9 (1) Where in the case of any relevant transfer—
(a) any debt owed to the predecessor is transferred by virtue of the transfer to the transferee, and
(b) the predecessor would, apart from this sub-paragraph, be the original creditor in relation to that debt for the purposes of section 251 of the 1992 Act (disposal of debts),
that Act shall have effect as if the transferee and not the predecessor were the original creditor for those purposes.

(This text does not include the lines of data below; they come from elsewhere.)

Relaxed point defects in Y3BiO6 (R-3)

Each is one defect in a periodic cell, named by the atoms that it adds and removes. Nearby atoms may have rearranged, and its site needn't be the most stable one. Unless it was free, the lattice is the bulk crystal's, which may come from another functional.

One interstitial H atom (Bi4HO24Y12, net moment 1 μB), relaxed in r2SCAN with the lattice free:
41
Lattice="0.0189 -5.6229 -7.6871 -4.8338 2.779 -7.6516 0.079 -0.0521 -23.0233" pbc="T T T"
H -3.414 -2.487 -34.014
O -3.41 -1.154 -31.488
Bi 0.026 -5.572 -30.716
Y -3.263 -0.995 -29.27
O -4.109 1.167 -29.298
O -3.031 -3.097 -28.335
Y -0.778 -3.458 -28.159
O -0.743 -3.698 -25.946
Y -2.284 0.255 -25.528
O -3.706 -1.531 -25.442
O -0.991 -1.34 -24.583
Y -2.403 -3.147 -24.479
O -3.725 0.722 -23.837
O -2.715 -3.033 -22.235
Y -3.804 0.521 -21.615
O -1.59 0.205 -21.289
Bi -4.716 -2.874 -21.106
O -0.54 -4.026 -20.795
Y -1.357 -1.935 -20.57
O -3.578 -1.185 -20.013
O -1.206 -1.819 -18.374
Y -3.318 -0.959 -17.803
O -4.126 1.199 -17.64
Y -0.827 -3.438 -16.847
O -3.118 -3.052 -16.775
Bi -0.011 -0.047 -16.673
O -2.211 0.177 -16.131
O -0.699 -3.792 -14.644
Y -2.333 0.29 -13.909
O -3.739 -1.484 -13.701
O -0.968 -1.412 -13.279
Y -2.341 -3.189 -13.195
O -3.886 0.876 -12.218
Bi 0.018 -0.056 -11.561
O -2.619 -2.853 -10.915
Y -3.902 0.576 -9.997
O -1.644 0.246 -9.879
O -0.645 -3.987 -9.474
Y -1.344 -1.882 -9.064
O -1.142 -1.799 -6.867
O -2.097 0.248 -4.707

Sr in place of one Y atom (Bi6O36SrY17, charge -1), loosely relaxed in r2SCAN:
60
Lattice="4.8427 -8.3878 0 -4.8427 -8.3878 0 0 0 -11.4816" pbc="T T T"
Bi 0.003 -0.014 -11.454
O -1.231 -12.698 -10.78
O 2.035 -11.403 -10.715
O -0.875 -9.31 -10.689
O 3.058 -8.307 -10.065
Y 0.884 -7.828 -10.089
Y -2.362 -5.285 -10.061
Y 1.462 -3.683 -10.096
O -3.67 -7.089 -10.003
O 0.63 -1.587 -9.868
Bi -0.005 -11.209 -9.544
O 1.57 -5.819 -9.356
O -1.056 -6.965 -9.168
O -0.66 -3.998 -9.239
Sr -0.908 -14.565 -9.059
Y 3.338 -10.303 -9.072
Y -2.455 -8.718 -9.056
O 1.027 -13.012 -8.395
O -2.092 -11.005 -8.419
O 1.2 -9.461 -8.409
Bi 0.013 -5.586 -7.693
O 3.65 -10.046 -6.866
O -2.796 -8.57 -6.85
O -0.821 -14.904 -6.679
Y 0.934 -13.402 -6.227
Y -2.377 -10.859 -6.225
Y 1.483 -9.268 -6.234
O 0.667 -7.163 -6.079
O -1.677 -5.35 -6.05
O 1.073 -4.239 -6.08
Bi 0.002 -16.748 -5.674
O -1.037 -12.505 -5.386
O 1.718 -11.405 -5.405
O -0.637 -9.58 -5.42
Y -0.89 -3.366 -5.253
Y -1.455 -7.473 -5.244
Y 2.385 -5.902 -5.22
O 2.749 -8.202 -4.561
O -3.596 -6.687 -4.575
O 0.898 -1.94 -4.601
Bi 0.017 -11.16 -3.837
O -0.888 -3.706 -3.067
O -1.188 -7.302 -3.048
O 2.077 -5.778 -3.031
Y 2.459 -8.06 -2.373
Y -3.369 -6.495 -2.389
Y 0.901 -2.222 -2.423
O 0.651 -12.766 -2.273
O -1.697 -10.941 -2.279
O 1.046 -9.826 -2.202
Bi -0.009 -5.587 -1.928
O -0.647 -15.172 -1.553
O 3.789 -9.743 -1.615
O -3.14 -8.634 -1.622
Y -1.464 -13.05 -1.434
Y 2.379 -11.501 -1.421
Y -0.922 -8.967 -1.406
O 0.821 -7.467 -0.803
O -2.057 -5.389 -0.799
O 1.169 -3.877 -0.812

Sr in place of one Y atom (Bi6O36SrY17, charge +1), loosely relaxed in r2SCAN:
60
Lattice="4.8427 -8.3878 0 -4.8427 -8.3878 0 0 0 -11.4816" pbc="T T T"
O -1.198 -12.632 -10.756
O 1.976 -11.416 -10.691
O -0.808 -9.34 -10.66
O 3.161 -8.294 -10.263
O -3.731 -7.154 -10.222
Y 0.877 -7.785 -10.111
Y -2.331 -5.266 -10.085
Y 1.46 -3.723 -10.124
O 0.608 -1.519 -10.144
Bi 0.001 -11.206 -9.506
O 1.577 -5.819 -9.348
O -0.649 -3.959 -9.268
O -1.092 -6.965 -9.23
Sr -0.904 -14.558 -9.063
Y 3.33 -10.297 -9.096
Y -2.448 -8.723 -9.092
O -2.226 -10.951 -8.487
O 1.321 -9.342 -8.476
O 1.061 -13.121 -8.43
Bi -0.004 -5.577 -7.637
O 3.678 -10.05 -6.904
O -2.794 -8.541 -6.89
O -0.823 -14.903 -6.683
Y -2.402 -10.847 -6.259
Y 1.511 -9.239 -6.261
Y 0.952 -13.419 -6.232
O 0.666 -7.145 -6.063
O 1.064 -4.243 -6.084
O -1.662 -5.348 -6.004
Bi 0.01 -16.744 -5.686
O -0.622 -9.594 -5.465
O -1.026 -12.48 -5.402
O 1.704 -11.389 -5.429
Y -1.468 -7.499 -5.23
Y 2.411 -5.895 -5.213
Y -0.898 -3.33 -5.244
O -3.611 -6.693 -4.552
O 0.929 -1.929 -4.585
O 2.758 -8.218 -4.546
Bi 0.021 -11.143 -3.895
O -1.296 -7.417 -3.001
O 2.222 -5.822 -2.989
O -0.911 -3.551 -3.022
Y 2.452 -8.048 -2.368
Y -3.334 -6.48 -2.384
Y 0.913 -2.245 -2.423
O 0.656 -12.793 -2.266
O -1.71 -10.921 -2.251
O 1.09 -9.805 -2.174
Bi 0.001 -5.589 -2.005
O -0.596 -15.25 -1.361
Y -1.437 -13.018 -1.418
Y 2.347 -11.506 -1.409
O 3.871 -9.677 -1.402
Y -0.883 -8.998 -1.386
O -3.224 -8.628 -1.374
O 1.17 -3.974 -0.858
O 0.774 -7.398 -0.837
O -1.969 -5.354 -0.834
Bi 0 -0.001 -0.017

Sr in place of one Y atom (Bi6O36SrY17, atomic moments summing to 0.9 μB), loosely relaxed in r2SCAN:
60
Lattice="4.8427 -8.3878 0 -4.8427 -8.3878 0 0 0 -11.4816" pbc="T T T"
Bi -0.001 -0.011 -11.478
O -1.216 -12.666 -10.768
O 2.002 -11.417 -10.698
O -0.845 -9.325 -10.672
O 3.093 -8.306 -10.161
Y 0.875 -7.811 -10.097
O -3.698 -7.115 -10.107
Y -2.35 -5.278 -10.072
Y 1.459 -3.702 -10.107
O 0.617 -1.56 -10.003
Bi -0.005 -11.21 -9.52
O 1.568 -5.822 -9.351
O -1.079 -6.966 -9.187
O -0.656 -3.985 -9.245
Sr -0.914 -14.565 -9.057
Y 3.332 -10.305 -9.084
Y -2.458 -8.726 -9.074
O 1.038 -13.069 -8.41
O -2.156 -10.981 -8.446
O 1.258 -9.405 -8.438
Bi 0.004 -5.584 -7.662
O 3.663 -10.047 -6.885
O -2.802 -8.561 -6.869
O -0.823 -14.907 -6.68
Y 0.941 -13.414 -6.224
Y -2.396 -10.856 -6.234
Y 1.496 -9.256 -6.242
O 0.663 -7.158 -6.065
O 1.065 -4.245 -6.071
O -1.671 -5.352 -6.025
Bi 0.003 -16.752 -5.676
O -1.033 -12.495 -5.387
O 1.709 -11.4 -5.417
O -0.633 -9.592 -5.443
Y -1.465 -7.492 -5.238
Y 2.396 -5.903 -5.217
Y -0.896 -3.347 -5.248
O -3.604 -6.692 -4.559
O 0.909 -1.935 -4.584
O 2.75 -8.212 -4.546
Bi 0.019 -11.153 -3.861
O -1.245 -7.359 -3.025
O 2.142 -5.805 -3.01
O -0.903 -3.63 -3.043
Y 2.448 -8.057 -2.366
Y -3.354 -6.49 -2.383
Y 0.903 -2.238 -2.414
O 0.65 -12.78 -2.27
O -1.705 -10.932 -2.267
O 1.064 -9.821 -2.182
Bi -0.006 -5.589 -1.965
O -0.628 -15.206 -1.46
O 3.823 -9.715 -1.506
O -3.182 -8.633 -1.491
Y -1.457 -13.038 -1.426
Y 2.363 -11.505 -1.408
Y -0.908 -8.981 -1.392
O 0.79 -7.433 -0.815
O -2.017 -5.371 -0.814
O 1.17 -3.931 -0.83

Hg in place of one Bi atom (Bi5HgO36Y18, charge +1), loosely relaxed in r2SCAN:
60
Lattice="4.8427 -8.3878 0 -4.8427 -8.3878 0 0 0 -11.4816" pbc="T T T"
O -1.303 -12.971 -10.657
O 2.223 -11.409 -10.655
O -0.893 -9.141 -10.651
Y 0.92 -7.825 -10.06
Y -2.389 -5.251 -10.052
Y 1.496 -3.67 -10.056
O 3.119 -8.118 -9.861
O 0.654 -1.617 -9.854
O -3.739 -6.997 -9.845
Bi 0.011 -11.173 -9.629
Y -0.854 -14.6 -9.089
Y 3.409 -10.211 -9.088
Y -2.525 -8.703 -9.089
O -0.983 -6.863 -9.021
O 1.628 -5.802 -9.003
O -0.603 -4.074 -9.013
O 0.818 -12.989 -8.471
O -1.977 -10.955 -8.47
O 1.186 -9.559 -8.468
Bi 0.008 -5.584 -7.661
O -0.792 -14.943 -6.85
O 3.665 -9.992 -6.849
O -2.843 -8.6 -6.848
Y 0.884 -13.368 -6.27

(2) Subject to the following provisions of this paragraph, where in the case of any relevant transfer—
(a) there is transferred by virtue of the transfer to the transferee either a debt owed to the predecessor or the rights and liabilities of the predecessor under any guarantee, and
(b) the transferred debt is, or any debt arising by virtue of those rights and liabilities would be, either—
(i) a right to the repayment of any amount outstanding as principal on a loan which is a qualifying loan for the purposes of either of sections 253 and 254 of the 1992 Act, or
(ii) a right to recover any amount paid under a guarantee for the repayment of such a loan or of any loan which would be such a loan but for section 253(1)(c) of that Act,
those sections shall have effect as if the loan or, as the case may be, the guarantee and any payment by the predecessor under the guarantee had been made or given by the transferee and, accordingly, as if there had been no assignment of the right to recover the principal of the loan or of any right to recover an amount paid under the guarantee.
(3) Where sub-paragraph (2) above applies, sections 253 and 254 of the 1992 Act and this paragraph shall have effect as if the companies which, in relation to times before the relevant transfer comes into force, are to be treated as having been members of the same group of companies as the transferee included the predecessor and any company which at any such time was a member of the same group of companies as the predecessor.
(4) Where—
(a) any right to the recovery of any amount is transferred by virtue of any relevant transfer,
(b) any amount outstanding in respect of that right is recovered at any time by the transferee or by a company in the same group of companies as the transferee, and
(c) that amount is such that, if that transfer had not come into force and the amount in question had been recovered by the predecessor or a company in the same group as the predecessor, a chargeable gain would be treated as having accrued to the predecessor or that company under section 253(5) to (8) or 254(9) or (10) of the 1992 Act,
then a chargeable gain of the same amount shall be treated, instead, as having accrued at that time to the transferee, or as the case may be, the company in the same group as the transferee.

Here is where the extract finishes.